Description of the task: Go from the first line below to the one with "ionization energy: 6.2 eV" and print each line exactly.

Source material:
Simulation summary

## neighborite (sodium magnesium fluoride), (001) face, 5.4 Å film
HSE06@PBE results
ionization energy: 9.6 eV

## MoSeTe (C2/m), sheet, 1 layer
PBE+D3(BJ) results
ionization energy: 5.0 eV

## In2SeS (R3m), sheet, 4 layers
PBE+D3(BJ) results
remark: doubtful
ionization energy: 5.9 eV

## Cd3 S1 Se1 Te1(100) surface (Imm2, #44), 8.9 Å film
LAK results
ionization energy: 5.7 eV

## InGaZnO4 (R3m), (11-20) surface, 8.3 Å film
PBE+D3(BJ) results
ionization energy: 6.0 eV

## Ga4TeSe2S (P2/m), sheet, 2 layers
PBE+D4 results
ionization energy: 5.2 eV

## Bi1 Ta1 Te4(100) surface (Pmn2₁, #31), 5.8 Å film
PW91 results
ionization energy: 4.7 eV

## Na3PN2O6 (Imm2), (010) surface, 10.5 Å film
DFT (PBEsol) results
ionization energy: 5.3 eV

## Bi1 Ge1 Sb1 Te4 (R3m, #160), sheet, 1 layer
HSE06@PBE results
remark: doubtful
ionization energy: 4.8 eV

## vacancy-ordered double perovskite cesium tin(IV) chloride(111) surface, 18.6 Å film
DFT (PBE) results
ionization energy: 6.8 eV

## ordered Ga₀.₅Al₀.₅N(11-20) surface (R-3m, #166), 8.8 Å film
PBE+D3(BJ) results
ionization energy: 4.7 eV

## Janus SnSSe (P3m1), sheet, 2 layers
DFT (r2SCAN) results
remark: doubtful
ionization energy: 6.2 eV

## ordered Ga₀.₈Al₀.₂Sb(100) surface (Imm2, #44), 4.4 Å film
DFT (PBE) results
ionization energy: 4.9 eV

## Mo2S3Se (P21/m), sheet, 1 layer
rev-vdW-DF2 results
remark: doubtful
ionization energy: 5.8 eV

## boron phosphide, (110) film, about 10 Å thick, with As for the outermost P
HSE06@PBE results
ionization energy: 5.6 eV

## Se1 Te1 W1 (Pnma, #62), sheet, 2 layers
HSE06@PBE results
ionization energy: 4.8 eV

According to GGA-PBEsol, Al$_8$N$_2$P$_4$SbAs (space group Amm2) (-2.25% uniaxial strain along [001]) has a DOS within ~0.4 eV of E$_F$ of 0.073 states/eV per atom, a strain energy per atom of 1.934 meV atom⁻¹ and a σ (uniaxial, tension positive) of -1.408 GPa.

Calculated properties

Calculations on antiferrodistortive TiSrO$_{3}$ (-1% [100] uniaxial strain) with r2SCAN yield an average volume per atom of 11.9 A^3/atom. In experiments on unstrained TiSrO3 (I4/mcm), the volume is 11.84 Å³/atom (diffraction).

With PET-OMAD-S (machine-learned potential), we obtain for Al$_{4}$Ga$_{2}$La (Cmmm) an average volume per atom of 18.8 A^3/atom.

Calculations on NaCu2 (Fd-3m) with r2SCAN yield an average volume per atom of 15.2 A^3/atom.

Calculations on Ga2AsP (P-4m2) (3 + 3 superlattice) with PET-OMat-S (machine-learned potential) yield an average volume per atom of 22.3 A^3/atom.

With PBEsol, we obtain for VLuYAsO$_{8}$ (I$\bar{4}$m2) an average volume per atom of 12.8 A^3/atom.

Calculations on Ag2Al2STe2Se (C2) with PBEsol yield an average volume per atom of 25.7 A^3/atom.

Calculations on Y2FeZnC (P4/mmm) (+1.2% uniaxial strain along [110]) with HSE12s yield an average volume per atom of 17.8 A^3/atom.

With TM, we obtain for Ir$_{4}$YCa (F$\bar{4}$3m) an average volume per atom of 17.6 A^3/atom.

With r²SCAN+rVV10, we obtain for PbS$_{2}$ (Pa$\bar{3}$) an average volume per atom of 27.2 A^3/atom.

With r2SCAN, we obtain for ZrHfCSe (R3m) an average volume per atom of 16.1 A^3/atom.

With LDA, we obtain for NiZrGe half-Heusler (under biaxial strain of +3% in the (001) plane) an average volume per atom of 16.6 A^3/atom.

With PBEsol, we obtain for Mo$_{2}$W$_{2}$TiC$_{5}$ (P3m1) an average volume per atom of 10.3 A^3/atom.

Calculations on Ca2SF2 (I4/mmm) with PET-MAD-S 1.6+D3(BJ) (machine-learned potential) yield an average volume per atom of 16.4 A^3/atom.

Calculations on PdTe (Cmcm) with PBEsol yield an average volume per atom of 21.0 A^3/atom. In experiments on PdTe (P63/mmc), the volume is 21.17 Å³/atom (diffraction).

With TM, we obtain for NaF$_{2}$H (P6$_{3}$/mmc) an average volume per atom of 11.4 A^3/atom. Experimentally, NaF2H (R-3m) has a volume of 11.98 Å³/atom (diffraction).

With r²SCAN+SOC, we obtain for ordered InP$_{0.4}$As$_{0.4}$Sb$_{0.2}$ (R3m) an average volume per atom of 28.6 A^3/atom.

Calculations on Ag$_{2}$BaSiSe$_{4}$ (I$\bar{4}$2m) (under biaxial strain of +1.5% in the (001) plane) with PBEsol yield an average volume per atom of 25.4 A^3/atom.

Calculations on AuNi$_{4}$ (R$\bar{3}$m) (at a pressure of 6 GPa) with r2SCAN yield an average volume per atom of 11.9 A^3/atom.

Calculations on AlZnCuBa (R3m) with SevenNet-0 (machine-learned potential) yield an average volume per atom of 24.4 A^3/atom.

With LDA, we obtain for ordered Mg$_{0.2}$Cd$_{0.2}$Zn$_{0.6}$O (Imm2) an average volume per atom of 12.1 A^3/atom.

Calculations on Mg6HgSe3Te4 (R3m) with LDA yield an average volume per atom of 30.1 A^3/atom.

With PBEsol, we obtain for φ-In$_{2}$Ag (I4/mcm) an average volume per atom of 21.8 A^3/atom. When it is measured, the volume is 22.17 Å³/atom (diffraction).

Calculations on Ba$_{4}$SeSH$_{4}$ (Cmmm) with LDA yield an average volume per atom of 22.0 A^3/atom.

Calculations on CdIn2SiO6 (R3) (+1.5% biaxial strain in the (0001) plane) with PBEsol yield an average volume per atom of 11.6 A^3/atom.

Solution:
Simulation summary

## neighborite (sodium magnesium fluoride), (001) face, 5.4 Å film
HSE06@PBE results
ionization energy: 9.6 eV

## MoSeTe (C2/m), sheet, 1 layer
PBE+D3(BJ) results
ionization energy: 5.0 eV

## In2SeS (R3m), sheet, 4 layers
PBE+D3(BJ) results
remark: doubtful
ionization energy: 5.9 eV

## Cd3 S1 Se1 Te1(100) surface (Imm2, #44), 8.9 Å film
LAK results
ionization energy: 5.7 eV

## InGaZnO4 (R3m), (11-20) surface, 8.3 Å film
PBE+D3(BJ) results
ionization energy: 6.0 eV

## Ga4TeSe2S (P2/m), sheet, 2 layers
PBE+D4 results
ionization energy: 5.2 eV

## Bi1 Ta1 Te4(100) surface (Pmn2₁, #31), 5.8 Å film
PW91 results
ionization energy: 4.7 eV

## Na3PN2O6 (Imm2), (010) surface, 10.5 Å film
DFT (PBEsol) results
ionization energy: 5.3 eV

## Bi1 Ge1 Sb1 Te4 (R3m, #160), sheet, 1 layer
HSE06@PBE results
remark: doubtful
ionization energy: 4.8 eV

## vacancy-ordered double perovskite cesium tin(IV) chloride(111) surface, 18.6 Å film
DFT (PBE) results
ionization energy: 6.8 eV

## ordered Ga₀.₅Al₀.₅N(11-20) surface (R-3m, #166), 8.8 Å film
PBE+D3(BJ) results
ionization energy: 4.7 eV

## Janus SnSSe (P3m1), sheet, 2 layers
DFT (r2SCAN) results
remark: doubtful
ionization energy: 6.2 eV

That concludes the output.